The comments from animals rights activist Lisa Ryan came after the Council decided to delegate a decision on the Blantyre Farms Harden plan to an independent body.
According to business papers, the body will makes its decision focusing on the degree to which traffic, flora and fauna biodiversity, and water resources will be impacted.
The independent task force will also look to address two “very different” odour assessments from the applicants and those objecting to the plans, the paper said.
“We would like Hilltops Council to really weigh up whether it is along the lines of the new logo, which talks about environment, sustainability and tourism and moving forward with things that really will have a positive impact on the region,” Ms Ryan said.
“At some point you have got to say enough, there is too much damage going on with these things, it is a new world and the public are opposed to this type of agriculture – they want to see animals in fields, not in sheds.”
But the people pushing for the development, Pig farmers Michael and Edwina Beveridge, have defended their proposal in an April letter to a local paper.

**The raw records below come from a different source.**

Relaxed structures: Mo3Ag on amorphous HfO2

The learned potential PET-MAD made the oxide and the electrode by melting and quenching. DFT then relaxed the atoms toward forces of 0.1 eV/Å.

A periodic stack of oxide and electrode (Ag19Hf42Mo57O84), relaxed in r2SCAN:
202
Lattice="10.5 0 0 0 10.5 0 0 0 27.1179" pbc="T T T"
Hf 1.392 0.354 0.04
O 8.379 2.899 0.1
Hf 3.464 5.529 0.222
Hf 4.942 0.013 0.263
O 6.427 9.079 0.814
Hf 6.389 6.901 0.902
O 0.763 2.136 1.056
O 10.149 7.577 1.192
O 5.094 5.496 1.539
O 8.463 0.599 1.617
O 2.865 4.282 1.715
O 0.043 4.581 1.651
O 3.97 9.44 1.69
O 1.29 9.847 1.842
O 2.838 6.844 1.915
Hf 9.735 9.44 2.041
O 5.455 0.995 2.079
O 7.946 6.326 2.218
Hf 9.892 6.152 2.631
Hf 1.422 3.289 2.663
O 5.784 7.54 2.822
Hf 6.14 9.527 2.879
Hf 2.671 8.639 2.961
O 8.141 8.72 3.094
Hf 3.956 5.557 3.249
Hf 8.469 1.741 3.37
O 2.288 1.614 3.479
Hf 4.285 1.584 3.597
O 0.537 7.626 3.592
O 9.842 0.111 3.73
O 4.543 3.583 3.708
O 10.226 2.856 3.787
O 7.129 0.451 4.148
O 7.357 3.225 4.115
O 4.455 10.067 4.13
O 1.999 4.669 4.18
Hf 7.366 6.984 4.194
O 8.984 5.547 4.387
O 3.525 7.269 4.431
O 5.831 5.698 4.62
O 1.765 9.592 4.709
Hf 0.755 0.927 5.041
O 6.478 8.703 5.068
Hf 5.743 3.803 5.406
O 9.132 1.64 5.544
O 5.031 1.761 5.53
Hf 8.982 3.787 5.533
O 8.989 7.961 5.495
Hf 0.521 8.16 5.545
Hf 8.393 9.947 5.494
Hf 5.387 10.212 6.001
O 1.762 2.293 6.087
Hf 1.895 4.224 6.159
O 3.93 4.891 6.264
O 10.376 9.993 6.313
Hf 3.751 6.988 6.41
O 1.788 6.864 6.503
O 7.329 4.038 6.607
O 0.005 4.486 6.551
O 4.125 8.957 6.917
O 7.132 10.419 6.92
Ag 9.954 0.068 8.618
Ag 7.403 8.528 8.591
Ag 6.418 3.608 8.761
Ag 5.788 6.359 8.831
Ag 8.526 5.761 8.855
Ag 3.49 4.74 8.958
Ag 0.954 6.132 9.034
Mo 4.59 8.803 9.047
Ag 1.54 8.911 9.434
Ag 1.156 3.025 9.47
Ag 2.877 0.782 9.81
Ag 8.885 2.505 9.835
Ag 9.551 8.012 10.217
Ag 7.692 10.481 10.447
Mo 3.57 7.377 10.626
Mo 5.98 2.097 11.039
Mo 0.214 0.538 11.194
Mo 9.809 5.052 11.241
Mo 3.61 3.091 11.341
Mo 7.395 4.435 11.264
Mo 4.899 9.927 11.26
Mo 1.98 5.029 11.393
Mo 5.14 5.514 11.437
Mo 6.555 7.976 11.619
Mo 0.433 2.923 12.328
Mo 1.124 7.181 12.289
Mo 2.009 9.457 12.348
Mo 9.138 9.506 12.613
Mo 3.468 1.031 12.691
Mo 8.547 1.832 12.669
Mo 8.786 6.87 12.747
Mo 4.435 8.037 13.094
Mo 5.53 3.13 13.178
Mo 6.419 0.134 13.319
Mo 3.465 5.458 13.414
Mo 8.686 4.197 13.607
Mo 6.404 5.708 13.705
Mo 0.567 0.87 13.867
Mo 2.516 3.081 14.126
Mo 0.452 5.557 14.163
Mo 7.143 8.419 14.483
Mo 10.444 8.574 14.546
Mo 2.396 7.497 14.836
Mo 8.562 0.351 15.036
Mo 2.555 10.328 14.986
Mo 4.831 1.346 15.178
Mo 7.235 2.756 15.28
Mo 10.277 2.875 15.279
Mo 8.26 6.423 15.47
Mo 4.701 3.899 15.568
Mo 4.927 6.454 15.675
Mo 4.627 9.14 15.655
Mo 1.966 4.873 16.024
Mo 0.135 0.552 16.509
Mo 6.691 0.178 16.747
Mo 2.709 1.933 16.709
Mo 0.306 6.835 16.711
Mo 8.931 8.658 16.807
Mo 9.494 4.733 16.944
Mo 1.802 9.21 17.153
Mo 6.656 4.895 17.306
Mo 6.351 7.934 17.374
Mo 8.446 2.34 17.472
Mo 3.391 7.247 17.454
Mo 4.047 0.118 17.76
Mo 5.572 2.41 17.892
Mo 3.756 4.346 17.883
Ag 0.776 3.143 18.219
Mo 8.602 0.091 18.377
Mo 8.057 6.686 18.537
Ag 1.471 5.864 19.038
Mo 5.064 6.106 18.999
Ag 1.147 0.569 19.139
Ag 0.047 8.338 19.172
O 4.835 1.217 19.7
Ag 7.599 3.792 19.678
Ag 2.913 8.671 19.741
Hf 3.873 2.906 20.415
O 8.045 10.31 20.39
O 7.567 6.961 20.648
O 5.299 8.901 20.821
Hf 6.11 0.167 20.91
O 10.449 5.133 20.906
O 4.915 6.218 21.04
O 2.597 4.396 21.145
Hf 0.803 3.384 21.178
O 2.389 1.811 21.262
Hf 9.743 10.445 21.412
O 9.95 1.929 21.775
Hf 8.997 6.118 21.783
O 1.214 9.853 21.751
O 4.968 3.702 21.945
O 8.021 4.368 22.029
Hf 6.094 7.581 22.048
O 9.601 8.326 22.059
O 6.918 1.436 22.339
Hf 3.736 5.425 22.502
O 4.699 0.39 22.59
Hf 2.756 0.364 22.716
Hf 1.033 8.083 22.829
Hf 6.64 3.298 22.925
O 2.004 6.343 22.972
O 6.853 9.362 22.963
O 0.772 3.491 23.211
O 9.451 0.121 23.421
O 7.674 6.916 23.424
O 10.075 6.141 23.598
O 4.684 7.048 23.556
O 2.733 8.961 23.554
Hf 9.816 2.118 23.911
O 3.186 4.344 24.121
Hf 8.608 8.77 24.053
Hf 6.221 0.479 24.212
O 2.279 1.376 24.295
O 5.263 2.371 24.516
O 6.844 4.534 24.51
Hf 1.15 5.066 24.494
O 0.197 8.579 24.518
O 7.835 2.079 24.598
O 9.615 3.938 24.979
Hf 8.469 5.761 25.076
Hf 3.697 8.086 25.157
Hf 3.384 2.721 25.346
O 7.703 10.044 25.329
O 4.854 9.778 25.392
O 2.245 6.588 25.802
O 8.751 7.638 25.772
O 10.337 1.548 25.858
O 1.76 3.815 26.142
Hf 6.559 3.454 26.182
O 10.395 5.733 26.25
Hf 0.338 7.775 26.409
O 2.085 9.096 26.361
O 6.358 1.324 26.621
O 4.611 3.944 26.569
O 4.75 7.058 26.625
Hf 8.452 0.855 26.7
O 7.284 5.41 26.778
O 3.269 1.207 26.906
Hf 10.322 3.59 26.959
O 9.986 9.837 27.085

A periodic stack of oxide and electrode (Ag19Hf42Mo57O84), relaxed in r2SCAN:
202
Lattice="10.5 0 0 0 10.5 0 0 0 26.677" pbc="T T T"
O 0.291 1.252 0.044
O 6.124 9.174 0.061
Hf 4.944 3.438 0.228
Hf 7.145 0.421 0.351
O 8.781 8.317 0.364
O 4.154 1.526 0.525
O 6.727 2.341 0.724
O 0.546 6.008 0.903
Hf 1.988 7.741 0.86
O 3.323 9.353 1.025
O 3.359 3.76 1.489
O 8.796 0.239 1.62
O 1.851 1.211 1.815
O 9.047 3.518 1.792
O 3.654 6.915 1.822
O 6.475 7.143 1.77
Hf 5.042 8.638 1.77
Hf 10.31 1.702 1.945
O 5.659 4.447 1.948
O 0.801 8.735 2.07
O 6.157 10.316 2.184
Hf 9.378 8.757 2.331
Hf 3.584 1.897 2.531
Hf 10.21 5.128 2.555
Hf 7.128 3.252 2.672
O 8.896 6.72 2.667
Hf 3.731 5.185 2.867
O 0.5 3.242 3.212
O 1.724 5.591 3.321
O 5.588 1.999 3.398
O 10.47 0.553 3.676
Hf 7.002 6.84 3.739
O 8.103 1.819 3.913
O 5.383 8.414 3.882
O 7.928 8.905 3.857
O 3.189 0.471 3.951
O 3.179 3.305 4.01
O 7.654 4.772 4.007
Hf 6.713 0.271 4.099
O 5.07 5.726 4.345
O 10.457 8.395 4.339
O 10.267 5.356 4.742
O 2.567 8.223 4.65
Hf 1.47 10.007 4.684
Hf 1.37 3.762 4.925
Hf 1.186 6.798 5.187
Hf 9.562 1.352 5.351
O 5.305 0.182 5.541
O 1.529 1.86 5.569
O 8.011 6.939 5.555
Hf 4.277 8.815 5.567
O 8.07 0.05 5.788
Hf 3.638 1.495 5.783
O 2.432 5.327 5.87
Hf 9.113 8.665 5.859
O 9.628 3.244 5.982
Hf 8.416 4.945 5.959
O 0.064 10.234 6.172
Hf 4.64 5.229 6.304
O 2.855 10.128 6.336
O 4.265 3.251 6.409
O 6.582 4.826 6.611
O 4.579 7.276 6.676
O 0.092 7.43 6.682
Ag 6.942 0.645 8.075
Ag 9.892 3.223 8.44
Ag 0.628 0.078 8.56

The family already owns two piggeries in Young.
The Beveridges wrote that they “care for their animals and our land”, and have “no intention of polluting our soil, waterways or the environment”.
Their proposed piggery would provide 20 new jobs, use local farmers’ feed grain and help supply the “shortage of pork in Australia”, they said.
“There is a planning process,” the Beveridges wrote. “The EPA [Environment Protection Agency] will not grant this if they feel there is a risk to the environment.”
Since the development application for the piggery was put up for public consultation late last year, it attracted the highest number of responses on record with 1400 counted as of June 6. But many were suspected of not being from local residents.
An online petition, which gathered more than 25,000 signatures, was criticized for being mostly signed by national animal right groups.